Oil industry analysts attribute the recent fuel price hikes to the growing demand from rising economies such as India and China and from the developed world where the economy is undergoing a boom. The Organisation of Petroleum Exporting Countries, a global mafia of sorts, says the demand has gone up by a million barrels a day over the past year and it could soar from the present 90 million barrels a day to as much as 140 million. The simple economic theory of price applies here. The demand is more than the supply. But free market economic principles do not apply in the oil market. The oil-producing countries do not want to flood the market with their dwindling resource and kill the goose that lays the golden eggs.

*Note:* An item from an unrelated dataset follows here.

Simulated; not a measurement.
{"formula": "YMn2Si2", "space_group": "I4/mmm", "property": "phonon spectrum", "method": {"name": "harmonic phonons by finite displacements in r²SCAN", "program": "The DFT code for the forces and phonopy 4.13 for the interpolation, with our own scripts for the force constants and sums", "known_error": "In our tests on crystals that r²SCAN makes magnetic metals, the highest optical frequency at Γ, without any longitudinal shift, was typically 4% from the measured one and at worst 19% (12 crystals), but it gave a stable ferromagnet (hcp Co) a large imaginary mode in two programs."}, "notes": ["The force constants are from frozen waves at 9 distinct wavevectors, on a superlattice that is at least 10 Å across.", "The electrons are smeared by 0.15 eV, which weakens any anomaly that comes from the Fermi surface.", "The sums over the modes are given whether or not the crystal survives to each temperature, and leave out anharmonicity, thermal expansion, the electrons' part and the spins' part.", "The k-points can move a metal's low modes far: in our tests a denser mesh raised one by half in one metal, and made a large imaginary one real in another.", "An instability that the Fermi surface causes between the calculated wavevectors could be missed, as could a weak one to a uniform strain.", "The Debye temperature is that of a Debye spectrum with the same mean frequency, and can lie far from the usual one, which rests on the sound waves.", "The dispersion's lines are in the reciprocal axes of the conventional cell, and run from Γ up to the wave that doubles the primitive cell. A point with * is interpolated, which is least sure for the lowest branches, and can make a real mode imaginary.", "Wavevectors q are in the reciprocal axes of the conventional cell.", "The remaining notes are on the crystal's structure and ground state.", "r²SCAN can give a metal moments that are too large, or that the real one lacks, and can choose the wrong order."], "values": {"has_imaginary_modes": false, "highest_frequency_cm-1": 404, "optical_frequencies_at_gamma_cm-1": [177, 180, 180, 222, 222, 243, 352, 362, 362, 371, 375, 375], "frequencies_at_zone_boundary_cm-1": {"q = (0, 0, 1)": [127, 127, 129, 129, 139, 185, 227, 227, 248, 301, 363, 363, 370, 370, 404], "q = (1/2, 0, 1/2)": [133, 147, 163, 164, 176, 197, 212, 226, 232, 314, 340, 359, 362, 370, 396], "q = (1/2, 1/2, 0)": [144, 147, 154, 169, 194, 205, 211, 217, 219, 292, 293, 349, 360, 362, 399]}, "dispersion_cm-1": {"(ζ, 0, 0)": {"ζ = 0": [0, 0, 0, 177, 180, 180, 222, 222, 243, 352, 362, 362, 371, 375, 375], "ζ = 1/4*": [92, 97, 118, 164, 176, 184, 215, 230, 238, 335, 351, 360, 361, 372, 388], "ζ = 1/2": [130, 156, 161, 168, 182, 188, 193, 228, 234, 322, 330, 360, 363, 369, 396], "ζ = 3/4*": [114, 129, 145, 154, 177, 196, 211, 228, 243, 294, 351, 366, 366, 367, 402], "ζ = 1": [127, 127, 129, 129, 139, 185, 227, 227, 248, 301, 363, 363, 370, 370, 404]}, "(ζ, ζ, 0)": {"ζ = 0": [0, 0, 0, 177, 180, 180, 222, 222, 243, 352, 362, 362, 371, 375, 375], "ζ = 1/8*": [49, 65, 99, 170, 180, 180, 217, 228, 241, 340, 351, 361, 365, 375, 385], "ζ = 1/4*": [96, 120, 159, 163, 183, 183, 207, 235, 235, 312, 338, 351, 361, 371, 396], "ζ = 3/8*": [133, 145, 159, 162, 188, 204, 206, 225, 228, 294, 306, 350, 360, 365, 399], "ζ = 1/2": [144, 147, 154, 169, 194, 205, 211, 217, 219, 292, 293, 349, 360, 362, 399]}, "(0, 0, ζ)": {"ζ = 0": [0, 0, 0, 177, 180, 180, 222, 222, 243, 352, 362, 362, 371, 375, 375], "ζ = 1/4*": [35, 35, 48, 175, 176, 176, 222, 222, 242, 343, 360, 360, 374, 374, 377], "ζ = 1/2": [69, 69, 94, 166, 166, 173, 223, 223, 243, 325, 359, 359, 373, 373, 389], "ζ = 3/4*": [101, 101, 127, 149, 149, 179, 225, 225, 246, 308, 361, 361, 371, 371, 399], "ζ = 1": [127, 127, 129, 129, 139, 185, 227, 227, 248, 301, 363, 363, 370, 370, 404]}}, "density_of_states": {"bin_width_cm-1": 25, "percent_of_modes": [0, 0, 1, 2, 4, 9, 12, 12, 9, 11, 0, 2, 6, 4, 22, 6, 1]}, "mean_frequency_cm-1": 249, "mean_frequency_by_element_cm-1": {"Y": 154, "Mn": 230, "Si": 314}, "debye_temperature_of_the_mean_frequency_K": 477, "widest_gap_cm-1": 43, "branch_groups": [{"branches": 9, "range_cm-1": [0, 248], "kinetic_energy_percent": {"Mn": 52, "Y": 33, "Si": 15}}, {"branches": 6, "range_cm-1": [291, 404], "kinetic_energy_percent": {"Si": 78, "Mn": 21}}], "zero_point_energy_meV_per_atom": 46.2, "vibrational_free_energy_meV_per_atom": {"50 K": 46, "100 K": 45, "200 K": 33, "298 K": 13, "600 K": -90, "1000 K": -285}, "vibrational_entropy_J_per_K_mol_atoms": {"50 K": 1.0, "100 K": 5.4, "200 K": 15.8, "298 K": 24.0, "600 K": 40.3, "1000 K": 52.8}, "isochoric_heat_capacity_J_per_K_mol_atoms": {"50 K": 3.0, "100 K": 10.6, "200 K": 19.0, "298 K": 21.9, "600 K": 24.1, "1000 K": 24.6}, "isochoric_specific_heat_at_298_K_J_per_g_K": 0.429, "mean_on_site_force_constant_N_per_m": {"Y": 132, "Mn": 191, "Si": 174}, "rms_displacement_along_one_axis_at_298_K_Å": {"Y": 0.067, "Mn": 0.064, "Si": 0.068}, "rms_displacement_along_one_axis_at_0_K_Å": {"Y": 0.036, "Mn": 0.039, "Si": 0.046}, "rms_displacement_by_axis_at_298_K_Å": {"Y": {"c": 0.071, "perpendicular to c": 0.064}, "Mn": {"c": 0.064, "perpendicular to c": 0.063}, "Si": {"c": 0.068, "perpendicular to c": 0.069}}}, "structure": {"cell": {"a": 3.882, "c": 10.486}, "sites": [["Y", "2a", 0, 0, 0], ["Mn", "4d", 0, 0.5, 0.25], ["Si", "4e", 0, 0, 0.3821]], "relaxed_in": "r²SCAN", "starting_structure": "a calculated one from the Materials Project"}, "ground_state": {"method": "r²SCAN", "program": "dft", "energy_above_hull_meV_per_atom": 0, "magnetic_order": "antiferromagnetic"}, "notes_on_the_results": {"notes": ["The zone's boundary is listed only where a wave doubles the cell. The softest mode there has 84% of its kinetic energy on Y and 12% on Si, and moves the atoms mostly perpendicular to c. Y moves furthest.", "The forces are those of its calculated antiferromagnetic order at 0 K."]}, "run_times": {"this_property": ["r²SCAN single point, 35 runs (spin-polarised): from 22 s (10 atoms, 1,024 k-points) to 8.8 min (40 atoms, 256 k-points) on 16 vCPUs (AMD EPYC), summing to 1.9 h.", "phonopy, phonon spectrum and thermal properties from given force constants (5 atoms): 1 s on 4 vCPUs (Intel Xeon).", "phonopy, phonon density of states from given force constants (5 atoms): 1 s on 4 vCPUs (Intel Xeon).", "phonopy, phonon dispersion from given force constants (5 atoms): 1 s on 4 vCPUs (Intel Xeon).", "Together these used 30 vCPU-hours."]}}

So they manipulate the market and keep the prices high.

The supply situation is worsened by security fears. Iraq is still unstable with attacks on oil pipelines being a regular feature in the conflict there. Iran is facing economic sanctions or US military strikes due to its refusal to abandon its nuclear programme. Meanwhile in Nigeria, the oil-producing Niger Delta area is engulfed in civil turmoil with the rebels and trade union activists crippling the industry demanding that the government hand out a bigger share of the oil revenue to the local people. The end result of the disruption to oil supplies is a rise in prices — a burden thrust upon the consumer.

In the United States, the rising gasoline prices have become a political issue in the election year. The US Congress is debating measures such tax rebates to consumers and tax breaks to oil companies to lighten the burden on the people. But developing countries can do very little. Venezuela's socialist president Hugo Chavez is giving oil at a concessionary price not only to poor neighbouring countries, but also to poor people in the United States. Iran's tough-talking President Mahmoud Ahmadinejad recently called on the OPEC to sell oil to developing countries at a concessionary price. For obvious reasons, there was no response from the OPEC.

The world, especially developing countries, cannot be held to ransom by oil firms and OPEC. There should be genuine efforts to find alternative energy or energy efficient methods that would reduce our dependence on oil.